■ Assignment
For every line in the material, print that line exactly.

■ Information provided
-- Opening Marker --

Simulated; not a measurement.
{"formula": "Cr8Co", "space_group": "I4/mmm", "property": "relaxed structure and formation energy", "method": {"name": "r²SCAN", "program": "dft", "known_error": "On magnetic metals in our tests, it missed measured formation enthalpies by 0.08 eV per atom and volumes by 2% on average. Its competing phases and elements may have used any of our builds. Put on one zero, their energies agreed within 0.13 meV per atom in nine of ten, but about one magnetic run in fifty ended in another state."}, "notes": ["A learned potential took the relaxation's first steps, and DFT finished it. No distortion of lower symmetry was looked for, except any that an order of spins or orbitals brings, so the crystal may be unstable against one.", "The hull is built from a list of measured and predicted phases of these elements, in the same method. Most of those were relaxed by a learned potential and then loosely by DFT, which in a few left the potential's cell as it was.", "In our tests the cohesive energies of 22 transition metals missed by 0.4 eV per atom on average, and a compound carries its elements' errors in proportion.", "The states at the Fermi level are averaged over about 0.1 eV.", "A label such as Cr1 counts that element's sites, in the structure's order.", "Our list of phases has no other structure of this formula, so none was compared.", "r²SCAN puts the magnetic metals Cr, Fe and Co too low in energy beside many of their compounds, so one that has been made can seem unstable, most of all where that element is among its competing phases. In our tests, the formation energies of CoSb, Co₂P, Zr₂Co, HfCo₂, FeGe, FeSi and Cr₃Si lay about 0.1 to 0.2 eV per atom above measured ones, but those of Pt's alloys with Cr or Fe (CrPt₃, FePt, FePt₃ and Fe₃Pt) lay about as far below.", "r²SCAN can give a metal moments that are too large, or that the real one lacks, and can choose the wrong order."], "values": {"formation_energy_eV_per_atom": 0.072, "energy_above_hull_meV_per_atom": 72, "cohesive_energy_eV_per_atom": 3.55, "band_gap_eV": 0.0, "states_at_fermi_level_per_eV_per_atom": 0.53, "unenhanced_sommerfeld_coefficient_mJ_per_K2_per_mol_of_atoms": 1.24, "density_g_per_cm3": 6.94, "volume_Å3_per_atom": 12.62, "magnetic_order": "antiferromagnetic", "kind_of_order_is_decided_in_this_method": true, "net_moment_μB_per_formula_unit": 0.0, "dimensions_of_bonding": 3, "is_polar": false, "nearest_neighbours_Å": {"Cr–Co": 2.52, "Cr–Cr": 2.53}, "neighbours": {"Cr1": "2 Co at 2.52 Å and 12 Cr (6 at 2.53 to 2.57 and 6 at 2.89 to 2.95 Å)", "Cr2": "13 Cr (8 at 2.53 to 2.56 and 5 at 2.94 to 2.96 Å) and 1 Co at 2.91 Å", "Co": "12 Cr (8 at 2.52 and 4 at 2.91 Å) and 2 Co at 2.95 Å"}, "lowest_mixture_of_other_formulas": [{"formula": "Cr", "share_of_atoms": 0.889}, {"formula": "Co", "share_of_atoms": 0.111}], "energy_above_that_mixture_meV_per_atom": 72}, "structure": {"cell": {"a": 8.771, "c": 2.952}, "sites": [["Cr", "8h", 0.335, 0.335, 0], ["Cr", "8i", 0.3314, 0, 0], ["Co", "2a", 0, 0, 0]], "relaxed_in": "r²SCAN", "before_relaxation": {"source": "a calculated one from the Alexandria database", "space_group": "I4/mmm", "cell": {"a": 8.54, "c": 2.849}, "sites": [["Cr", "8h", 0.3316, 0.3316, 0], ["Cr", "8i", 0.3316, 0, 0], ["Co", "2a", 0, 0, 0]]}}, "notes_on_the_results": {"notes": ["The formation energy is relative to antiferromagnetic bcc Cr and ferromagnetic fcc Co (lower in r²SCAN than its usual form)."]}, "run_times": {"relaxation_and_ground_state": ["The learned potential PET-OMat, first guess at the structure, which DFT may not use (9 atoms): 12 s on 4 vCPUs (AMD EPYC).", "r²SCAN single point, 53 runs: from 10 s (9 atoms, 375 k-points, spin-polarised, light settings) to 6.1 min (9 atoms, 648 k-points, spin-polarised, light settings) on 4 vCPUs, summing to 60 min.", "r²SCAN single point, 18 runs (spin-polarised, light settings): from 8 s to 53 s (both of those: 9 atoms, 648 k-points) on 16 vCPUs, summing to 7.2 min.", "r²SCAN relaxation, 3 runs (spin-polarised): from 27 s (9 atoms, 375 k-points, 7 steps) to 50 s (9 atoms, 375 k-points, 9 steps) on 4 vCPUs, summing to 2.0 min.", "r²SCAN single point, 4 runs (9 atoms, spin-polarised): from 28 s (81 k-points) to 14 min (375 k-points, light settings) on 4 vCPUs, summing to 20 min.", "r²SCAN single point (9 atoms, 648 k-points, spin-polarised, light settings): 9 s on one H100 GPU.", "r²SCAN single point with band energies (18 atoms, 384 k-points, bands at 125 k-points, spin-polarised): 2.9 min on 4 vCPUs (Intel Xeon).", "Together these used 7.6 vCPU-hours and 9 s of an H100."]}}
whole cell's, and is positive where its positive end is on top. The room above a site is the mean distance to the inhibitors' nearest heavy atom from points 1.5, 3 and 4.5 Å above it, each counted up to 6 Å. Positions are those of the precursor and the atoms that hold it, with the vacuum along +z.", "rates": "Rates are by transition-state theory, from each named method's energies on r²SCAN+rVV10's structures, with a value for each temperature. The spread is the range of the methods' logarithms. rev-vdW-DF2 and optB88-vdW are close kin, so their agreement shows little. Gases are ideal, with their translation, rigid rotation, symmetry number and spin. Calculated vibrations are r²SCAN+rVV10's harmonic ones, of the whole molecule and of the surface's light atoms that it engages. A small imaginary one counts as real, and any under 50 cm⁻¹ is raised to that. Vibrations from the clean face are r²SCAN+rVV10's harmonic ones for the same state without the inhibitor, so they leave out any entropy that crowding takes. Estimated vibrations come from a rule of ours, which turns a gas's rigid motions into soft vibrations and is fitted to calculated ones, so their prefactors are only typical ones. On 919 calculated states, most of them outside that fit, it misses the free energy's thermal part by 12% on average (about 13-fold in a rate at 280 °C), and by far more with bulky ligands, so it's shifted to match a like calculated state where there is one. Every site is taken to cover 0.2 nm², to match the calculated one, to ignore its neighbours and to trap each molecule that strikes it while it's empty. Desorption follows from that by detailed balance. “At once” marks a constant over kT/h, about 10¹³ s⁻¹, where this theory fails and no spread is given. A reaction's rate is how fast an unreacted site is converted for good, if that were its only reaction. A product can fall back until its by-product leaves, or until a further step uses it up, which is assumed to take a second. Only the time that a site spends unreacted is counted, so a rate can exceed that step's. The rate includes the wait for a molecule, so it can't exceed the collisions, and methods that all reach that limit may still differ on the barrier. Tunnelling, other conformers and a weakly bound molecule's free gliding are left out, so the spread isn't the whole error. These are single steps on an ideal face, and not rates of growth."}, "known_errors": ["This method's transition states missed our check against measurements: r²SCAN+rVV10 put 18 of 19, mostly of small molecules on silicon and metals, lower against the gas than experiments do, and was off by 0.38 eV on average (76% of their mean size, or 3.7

-- Closing Marker --

■ Task result
Simulated; not a measurement.
{"formula": "Cr8Co", "space_group": "I4/mmm", "property": "relaxed structure and formation energy", "method": {"name": "r²SCAN", "program": "dft", "known_error": "On magnetic metals in our tests, it missed measured formation enthalpies by 0.08 eV per atom and volumes by 2% on average. Its competing phases and elements may have used any of our builds. Put on one zero, their energies agreed within 0.13 meV per atom in nine of ten, but about one magnetic run in fifty ended in another state."}, "notes": ["A learned potential took the relaxation's first steps, and DFT finished it. No distortion of lower symmetry was looked for, except any that an order of spins or orbitals brings, so the crystal may be unstable against one.", "The hull is built from a list of measured and predicted phases of these elements, in the same method. Most of those were relaxed by a learned potential and then loosely by DFT, which in a few left the potential's cell as it was.", "In our tests the cohesive energies of 22 transition metals missed by 0.4 eV per atom on average, and a compound carries its elements' errors in proportion.", "The states at the Fermi level are averaged over about 0.1 eV.", "A label such as Cr1 counts that element's sites, in the structure's order.", "Our list of phases has no other structure of this formula, so none was compared.", "r²SCAN puts the magnetic metals Cr, Fe and Co too low in energy beside many of their compounds, so one that has been made can seem unstable, most of all where that element is among its competing phases. In our tests, the formation energies of CoSb, Co₂P, Zr₂Co, HfCo₂, FeGe, FeSi and Cr₃Si lay about 0.1 to 0.2 eV per atom above measured ones, but those of Pt's alloys with Cr or Fe (CrPt₃, FePt, FePt₃ and Fe₃Pt) lay about as far below.", "r²SCAN can give a metal moments that are too large, or that the real one lacks, and can choose the wrong order."], "values": {"formation_energy_eV_per_atom": 0.072, "energy_above_hull_meV_per_atom": 72, "cohesive_energy_eV_per_atom": 3.55, "band_gap_eV": 0.0, "states_at_fermi_level_per_eV_per_atom": 0.53, "unenhanced_sommerfeld_coefficient_mJ_per_K2_per_mol_of_atoms": 1.24, "density_g_per_cm3": 6.94, "volume_Å3_per_atom": 12.62, "magnetic_order": "antiferromagnetic", "kind_of_order_is_decided_in_this_method": true, "net_moment_μB_per_formula_unit": 0.0, "dimensions_of_bonding": 3, "is_polar": false, "nearest_neighbours_Å": {"Cr–Co": 2.52, "Cr–Cr": 2.53}, "neighbours": {"Cr1": "2 Co at 2.52 Å and 12 Cr (6 at 2.53 to 2.57 and 6 at 2.89 to 2.95 Å)", "Cr2": "13 Cr (8 at 2.53 to 2.56 and 5 at 2.94 to 2.96 Å) and 1 Co at 2.91 Å", "Co": "12 Cr (8 at 2.52 and 4 at 2.91 Å) and 2 Co at 2.95 Å"}, "lowest_mixture_of_other_formulas": [{"formula": "Cr", "share_of_atoms": 0.889}, {"formula": "Co", "share_of_atoms": 0.111}], "energy_above_that_mixture_meV_per_atom": 72}, "structure": {"cell": {"a": 8.771, "c": 2.952}, "sites": [["Cr", "8h", 0.335, 0.335, 0], ["Cr", "8i", 0.3314, 0, 0], ["Co", "2a", 0, 0, 0]], "relaxed_in": "r²SCAN", "before_relaxation": {"source": "a calculated one from the Alexandria database", "space_group": "I4/mmm", "cell": {"a": 8.54, "c": 2.849}, "sites": [["Cr", "8h", 0.3316, 0.3316, 0], ["Cr", "8i", 0.3316, 0, 0], ["Co", "2a", 0, 0, 0]]}}, "notes_on_the_results": {"notes": ["The formation energy is relative to antiferromagnetic bcc Cr and ferromagnetic fcc Co (lower in r²SCAN than its usual form)."]}, "run_times": {"relaxation_and_ground_state": ["The learned potential PET-OMat, first guess at the structure, which DFT may not use (9 atoms): 12 s on 4 vCPUs (AMD EPYC).", "r²SCAN single point, 53 runs: from 10 s (9 atoms, 375 k-points, spin-polarised, light settings) to 6.1 min (9 atoms, 648 k-points, spin-polarised, light settings) on 4 vCPUs, summing to 60 min.", "r²SCAN single point, 18 runs (spin-polarised, light settings): from 8 s to 53 s (both of those: 9 atoms, 648 k-points) on 16 vCPUs, summing to 7.2 min.", "r²SCAN relaxation, 3 runs (spin-polarised): from 27 s (9 atoms, 375 k-points, 7 steps) to 50 s (9 atoms, 375 k-points, 9 steps) on 4 vCPUs, summing to 2.0 min.", "r²SCAN single point, 4 runs (9 atoms, spin-polarised): from 28 s (81 k-points) to 14 min (375 k-points, light settings) on 4 vCPUs, summing to 20 min.", "r²SCAN single point (9 atoms, 648 k-points, spin-polarised, light settings): 9 s on one H100 GPU.", "r²SCAN single point with band energies (18 atoms, 384 k-points, bands at 125 k-points, spin-polarised): 2.9 min on 4 vCPUs (Intel Xeon).", "Together these used 7.6 vCPU-hours and 9 s of an H100."]}}
whole cell's, and is positive where its positive end is on top. The room above a site is the mean distance to the inhibitors' nearest heavy atom from points 1.5, 3 and 4.5 Å above it, each counted up to 6 Å. Positions are those of the precursor and the atoms that hold it, with the vacuum along +z.", "rates": "Rates are by transition-state theory, from each named method's energies on r²SCAN+rVV10's structures, with a value for each temperature. The spread is the range of the methods' logarithms. rev-vdW-DF2 and optB88-vdW are close kin, so their agreement shows little. Gases are ideal, with their translation, rigid rotation, symmetry number and spin. Calculated vibrations are r²SCAN+rVV10's harmonic ones, of the whole molecule and of the surface's light atoms that it engages. A small imaginary one counts as real, and any under 50 cm⁻¹ is raised to that. Vibrations from the clean face are r²SCAN+rVV10's harmonic ones for the same state without the inhibitor, so they leave out any entropy that crowding takes. Estimated vibrations come from a rule of ours, which turns a gas's rigid motions into soft vibrations and is fitted to calculated ones, so their prefactors are only typical ones. On 919 calculated states, most of them outside that fit, it misses the free energy's thermal part by 12% on average (about 13-fold in a rate at 280 °C), and by far more with bulky ligands, so it's shifted to match a like calculated state where there is one. Every site is taken to cover 0.2 nm², to match the calculated one, to ignore its neighbours and to trap each molecule that strikes it while it's empty. Desorption follows from that by detailed balance. “At once” marks a constant over kT/h, about 10¹³ s⁻¹, where this theory fails and no spread is given. A reaction's rate is how fast an unreacted site is converted for good, if that were its only reaction. A product can fall back until its by-product leaves, or until a further step uses it up, which is assumed to take a second. Only the time that a site spends unreacted is counted, so a rate can exceed that step's. The rate includes the wait for a molecule, so it can't exceed the collisions, and methods that all reach that limit may still differ on the barrier. Tunnelling, other conformers and a weakly bound molecule's free gliding are left out, so the spread isn't the whole error. These are single steps on an ideal face, and not rates of growth."}, "known_errors": ["This method's transition states missed our check against measurements: r²SCAN+rVV10 put 18 of 19, mostly of small molecules on silicon and metals, lower against the gas than experiments do, and was off by 0.38 eV on average (76% of their mean size, or 3.7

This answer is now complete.